AG Shapiro Announces Changes To Improve Fairness, Efficiency In Student Fees Collections

May 6, 2021 | Topic: Peoples AG

OAG Recalled Nearly $18M in Student Fees From For-Profit Collections Vendors

HARRISBURG—Attorney General Josh Shapiro today announced that the Pennsylvania Office of Attorney General (OAG) is taking more steps to improve the ease and convenience of paying back student fees for Pennsylvanians. Effective May 5, 2021, $17,961,238.17 in fees owed to the Commonwealth from 4,760 Pennsylvania State System of Higher Education (PASSHE) students will be recalled to OAG from private collection agencies.

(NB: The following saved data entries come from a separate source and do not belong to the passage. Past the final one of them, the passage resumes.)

Computed values

Calculations on VW8P (Imm2) (no spin) with r2SCAN yield a volume of 15.4 Å^3/atom.

With r2SCAN+U+rVV10, we obtain for Mn3F8 (C2/m, #12) a volume of 13.2 Å^3/atom.

With r2SCAN+rVV10, we obtain for RhNaI4 (P2/c, #13) a volume of 33.1 Å^3/atom.

Calculations on BiBaTeS2 (P2_1, #4) with r2SCAN+rVV10 yield a ΔHf of -1.14 eV atom⁻¹.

First-principles data

* Cl6 Cr1 Cs1 Tl2 [P21/c]: r2SCAN+U+rVV10 net moment 0.30 μB per atom
* Pd2 Sc1 Y3 [Immm]: DFT (r2SCAN) net moment 0.00 μB per atom
* La7 Mn8 O24 Sr1 [Pm-3m]: r2SCAN+U net moment 0.78 μB per atom
* Lu1 O4 Pu2 [Fd-3m]: r2SCAN+U net moment 1.57 μB per atom
* Ag2 Ni1 O2 Se2 Sr2 [I4/mmm]: DFT (r2SCAN) net moment 0.00 μB per atom
* Al1 Fe1 Ni2 [I4/mmm]: DFT (r2SCAN) net moment 0.99 μB per atom
* Ag1 Be2 Cl6 [C2/c]: DFT (r2SCAN) net moment 0.11 μB per atom
* Co3 Ta1 Zn2 [Cmmm]: DFT (r2SCAN) net moment 0.00 μB per atom
* La2AcPuO8 [P2/m]: DFT (r2SCAN) net moment 0.08 μB per atom
* Np1 O8 P2 Rb3 [P-3m1]: r2SCAN+U net moment 0.00 μB per atom
* Ac1 Fe1 O3 [Pm-3m]: r2SCAN+U net moment 0.00 μB per atom
* Ni1 Y2 [C2/m]: DFT (r2SCAN) net moment 0.18 μB per atom
* Cu1 Li1 O4 Sn1 [C2/m]: DFT (r2SCAN) net moment 0.00 μB per atom
* CsCeS2 [R-3m]: r2SCAN+rVV10 net moment 0.25 μB per atom
* La2Ni3 [Cmcm]: DFT (r2SCAN) net moment 0.00 μB per atom
* SrIrF6·2H2O [P21/c]: DFT (r2SCAN) net moment 0.07 μB per atom
* Ce2 La1 S6 Y3 [C2/m]: DFT (r2SCAN) net moment 0.00 μB per atom
* Mn2AlCr3Se8 [R-3m]: DFT (r2SCAN) net moment 1.36 μB per atom
* Br12 Cu1 Ni5 [C2/m]: r2SCAN+U+rVV10 net moment 0.06 μB per atom
* Cl8 Fe2 K1 Pb1 [P1]: r2SCAN+U+rVV10 net moment 0.00 μB per atom
* Ni(SO4)2 [C2/m]: r2SCAN+U+rVV10 net moment 0.00 μB per atom
* Co1 Ga3 Mg2 [Cmcm]: DFT (r2SCAN) net moment 0.00 μB per atom
* B2 Ca1 Mo1 O6 [C2/c]: r2SCAN+U net moment 0.00 μB per atom
* Ta2Fe [I4/mmm]: DFT (r2SCAN) net moment 0.28 μB per atom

DFT results

When Ru3Ag [P4/mmm] is calculated with DFT-PBE (remark: without LO-TO splitting), the highest zone-center phonon is 198 cm-1.
We ran GW (G0W0 from PBE) on zinc-blende ZnS [F-43m] (+1.5% biaxial strain in the (001) plane) and found that its theoretical smallest direct gap is 3.251 eV. Experimentally, unstrained ZnS (β, F-43m) has a band gap of 3.54 eV (300 K).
rev-vdW-DF2 run on Si(110) surface with all other sites capped by H, band of the Si-H stretch of SiH bonded to three Si (one mode per cell) at the reacting site after the step SiH4(g) → SiH3* + H* (at two bonded surface atoms (bare Si and bare Si)), simulation cell of 1.3 nm² (remark: the product may have lower forms) finished: harmonic normal-mode frequency = 2064 1/cm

{"formula": "slab model of the tetragonal HfO2 (101) surface (P42/nmc, free-standing, 6 cation layers)", "case": "orientation given for a 3.6 × 3.6 × 5.2 Å bulk cell, 1×2 slab cell, adsorbate-free", "xc": "one-shot HSE06 on r2SCAN+rVV10 orbitals and geometries", "remark": "not checked against measurements; it may have no barrier to the lower form; only metastable; the k-mesh can miss a band edge", "VBM depth below the mean vacuum level of the two faces [eV]": 8.02, "electron affinity χ (two-surface average) [eV]": 1.87, "calculated band gap (counting any surface states) [eV]": 6.15}
{"formula": "slab model of the tetragonal ZrO2 (100) surface (P42/nmc, free-standing, 8 cation layers)", "case": "orientation given for a 3.6 × 3.6 × 5.2 Å bulk cell, 2×1 slab cell, adsorbate-free", "xc": "r2SCAN+rVV10", "remark": "not checked against measurements; the film left that phase as it relaxed, and what it became depends on the search; the k-mesh can miss a band edge", "VBM depth below the mean vacuum level of the two faces [eV]": 6.00, "electron affinity χ (two-surface average) [eV]": 1.98, "calculated band gap (counting any surface states) [eV]": 4.02}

“Access to higher education is already a barrier for far too many in our Commonwealth,” said Attorney General Shapiro. “Our goal is to make it easier for Pennsylvanians to improve their lives through college — not send them to collections, hurt their credit, and prohibit them from making themselves whole by forcing them to pay by cashier’s checks and money orders. Today’s announcement is just one step towards easing the financial burden on Pennsylvania’s students, and there will be more to come.”

The Commonwealth will no longer send outstanding student fees to for-profit debt collectors, and efforts by a university to send student fees to for-profit debt collectors before more consumer-friendly efforts are attempted will no longer be approved.

Upon taking office, AG Shapiro directed the office to make the collection of outstanding debts to the Commonwealth more consumer friendly; the office works to implement payment plans and accepts personal checks from individuals instead of requiring these debts be paid by punitive, high-fee, money orders or cashier’s checks.

The Office of Attorney General is entrusted by law to oversee the collection of outstanding debts to the Commonwealth, including PASSHE schools. The office will also be implementing an online system for people to make these payments no later than 2022.